British vampires, beware... as of last week someone in the UK is on the loose with a 19th-century vampire-slaying kit.
The kit – a lockable wooden chest that contains objects such as crucifixes, holy water, a bible, a stake and a pistol – was sold by Hansons Auctioneers for NZ$33,000.
Its original owner was Lord William Hailey, a British nobleman and former administrator of British India.
It's remarkable that people such as him were truly superstitious about vampires, says auctioneer Charles Hanson.
"Even back in the UK 140 years ago, this Lord Peer, an important individual in British society, very much believed in vampires. It wasn't just a made-up fun kit to have a laugh around the dining table. It was very much there as a precaution," he tells Susie Ferguson.

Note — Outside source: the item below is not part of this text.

Fe2Si (space group P-3m1) was studied in PET-OMat-S (machine-learned potential), where its volume equals 11 Å³/atom.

Computed values

Crystal & Space group & Theory & Average DOS within approximately ±0.2 eV of the Fermi level [states/eV per atom] \\
\hline
Sc$_{4}$FePd$_{2}$Zn & R-3m & DFT (LDA) & 0.620 \\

When Bram Stoker published his iconic vampire novel Dracula in 1897, many intellectuals believed in the supernatural, Hanson says.
"Dracula was all the rage and I think the relief in such wicked ways after dark that the educated thought 'best be safe, we ought to carry a kit just in case'."
Each item in Hailey's vampire-slaying kit was monogrammed with his initials, and during his life, he was said to carry it with him everywhere.
In recent years, it's been in Nottingham where a family had acquired it with the purchase of an old country house 60 years ago, Hanson says.
When the kit was put up for auction this year, bids came from around the world but it was a UK collector who was the most determined to take it home, Hanson says.
"I think they were mesmerised like me."